If I was lucky, I would be invited into the home or chateau by the owners and be offered a wonderful lunch of cheese, ham, bread, olives, and wine. Often I would return with bottles of wine given to me by the chateau owner from his vineyards.
One afternoon, while traveling to the outer perimeters of my adventures, I saw a little unmarked gravel road. In my usual fashion there was something about it that intrigued me and off I went down this long private road until at the very end I reached these enormous gates, which fortuitously were opened, and I drove through to the entrance to a large and forbidding manor house.
Immediately I was struck by the eccentricity of the surroundings. There were many large pure white peacocks prancing through the courtyard, and on occasion I would see in the distance a servant in a long white robe delicately wafting from one building to the next. Their robes would flow with the breeze, and they too like the peacocks seemed ready for flight. It was perfectly choreographed.
I could see many formal walled-in gardens manicured and clipped to perfection. It was exotic and unknown with one outdoor room leading to another.
I knocked on the front door, was met by a Moroccan servant in his white attire and ushered into a room where I was told to wait.
Finally a man enters the room and in my halting and embarrassingly bad French try to describe that I was an American photographer who would love to photograph the gardens.
Before I could get passed the first sentence the man immediately halted me and declared “I’m Kenyon Kramer and I’m from Texas. You can speak English.” What a relief.
So I tried again, introduced myself, showed him some of my work, and in English told him I would love to photograph the grounds of the estate.
Again, I was quickly interrupted and told that his partner owned the property, and under no circumstances would he allow anyone to photograph it. I pleaded, offered photographs, and tried almost everything, but despite all my endeavors I failed to make any headway and was abruptly bid goodbye.
I left and just as I was finally approaching the main road I heard a horn honking behind me. I stopped and pulled over and Kenyon, the man I had just met came over to me and smiled.
His first question was “Do I have sister named Marianne?” To which I immediately replied that I do. He said I know all about you through your sister whom I know through a mutual friends. I’ve been wanting to meet you for some time and I just realized who you were. I couldn’t believe it. Of all the years I’ve travelled I’ve never met anyone who knew anyone I knew and here, when I get rejected, the gods above decide to let me in. But maybe they let me in for a reason I didn’t know at the time.

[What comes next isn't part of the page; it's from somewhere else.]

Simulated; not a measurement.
{"formula": "GeTe", "space_group": "Pnma", "property": "effective masses", "method": {"name": "r²SCAN+rVV10 without spin–orbit coupling or phonons, as the bare bands' conductivity masses, averaged over each edge's carriers at 300 K", "program": "The DFT code and BoltzTraP2 26.3.1", "known_error": "In our tests against HSE06 with spin–orbit coupling, r²SCAN's mean masses were 8% off for the electrons of 12 semiconductors and 13% off for the holes of nine, which were mostly too light."}, "notes": ["The layers lie in the bc plane.", "A carrier's mass is the harmonic mean over directions.", "The distance to the next band is the least at one k-point, among the states within 0.1 eV of the edge.", "Spin–orbit coupling on its heavy atoms can change the masses markedly.", "Coordinates of k are in the reciprocal axes of the conventional cell."], "caution": "The crystal's structure or ground state is in some doubt; see the notes after the results.", "structure": {"cell": {"a": 11.819, "b": 4.141, "c": 4.633}, "sites": [["Ge", "4c", 0.13, 0.25, 0.0944], ["Te", "4c", 0.358, 0.25, 0.9926]], "relaxed_in": "r²SCAN+rVV10", "starting_structure": "a calculated one from the Materials Project"}, "values": {"electron_mass_mₑ": 0.25, "electron_masses_by_direction_mₑ": {"along a": 0.093, "along b": 1.2, "along c": 1.6}, "electron_mass_within_layers_mₑ": 1.4, "electron_density_of_states_mass_mₑ": 0.79, "effective_density_of_conduction_states_at_300_K_per_cm3": 1.8e+19, "conduction_bottom_at": "near k = (0, 0, 0.12)", "distance_to_the_next_conduction_band_eV": 1.21, "hole_mass_mₑ": 0.25, "hole_masses_by_direction_mₑ": {"along c": 0.16, "along b": 0.21, "along a": 1.1}, "hole_mass_within_layers_mₑ": 0.18, "hole_density_of_states_mass_mₑ": 0.49, "effective_density_of_valence_states_at_300_K_per_cm3": 8.7e+18, "valence_top_at": "near k = (0, 0, 0.38)", "distance_to_the_next_valence_band_eV": 0.24}, "measured": ["Measured on GeTe (R3m): hole mass 0.3 m_e (2e+20 carriers per cm³, density-of-states)."], "ground_state": {"method": "r²SCAN+rVV10", "program": "dft", "energy_above_hull_meV_per_atom": 57, "magnetic_order": "none"}, "notes_on_the_results": {"notes": ["The remaining notes are on the crystal's structure and ground state.", "Started from a learned potential's guess instead, DFT relaxes the crystal into another form, with space group Pnma and 26.71 Å³ per atom, which is 15 meV per atom lower.", "The crystal lies 57 meV per atom above another structure of this formula, one from Alexandria in space group R-3m.", "Another structure of this formula, one from the Materials Project in space group R3m, lies 32 meV per atom below the crystal.", "In r²SCAN+rVV10, a gap as narrow as this crystal's is often half the real one, or less."]}, "run_times": {"this_property": ["r²SCAN+rVV10 single point with band energies, 2 runs (8 atoms, 100 k-points): 8 s (bands at 2 k-points) and 15 s (bands at 54 k-points) on 4 vCPUs (AMD EPYC).", "r²SCAN+rVV10 single point with band energies, 5 runs (8 atoms, 100 k-points): from 8 s (bands at 214 k-points) to 11 s (bands at 320 k-points) on 16 vCPUs (AMD EPYC), summing to 48 s.", "BoltzTraP2, band interpolation and Boltzmann transport (8 atoms, 3 bands, 738 irreducible k-points): 24 s on 4 vCPUs (AMD EPYC).", "Together these used 16 vCPU-minutes."]}}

He said come back in a week and I will introduce you to my partner and see if we can change his mind.
I went back in a week and received permission to photograph throughout the property but other than enjoying the mystery of the experience to my surprise no great photographs emerged. The location was wonderful but something was missing.
Life in Provence was wonderful that Spring. The smell of lavender, the delicate green of the shudders, the cheese, the wine, and the weather but from some good things I learned a few lessons well.
I realized I had reached the limit and perhaps even the end of my earlier life. No matter how much I tried to recreate it it just wasn’t there. I looked and looked but something was lost. Even though I thought I did, I no longer desired to travel alone searching for pictures. I had come to love large production and felt empty without it. Over time I am sure I could go back but at that point I didn’t want to. I now loved not to find but to make my own pictures. I needed the right location but once there I wanted my crew to help refine and co-produce something more, something with a figure, and maybe a few small props. No longer was the landscape enough. I had changed. The landscape now seemed empty to me without a figure. It needed a person, large or small, making it’s way through the maze we call life.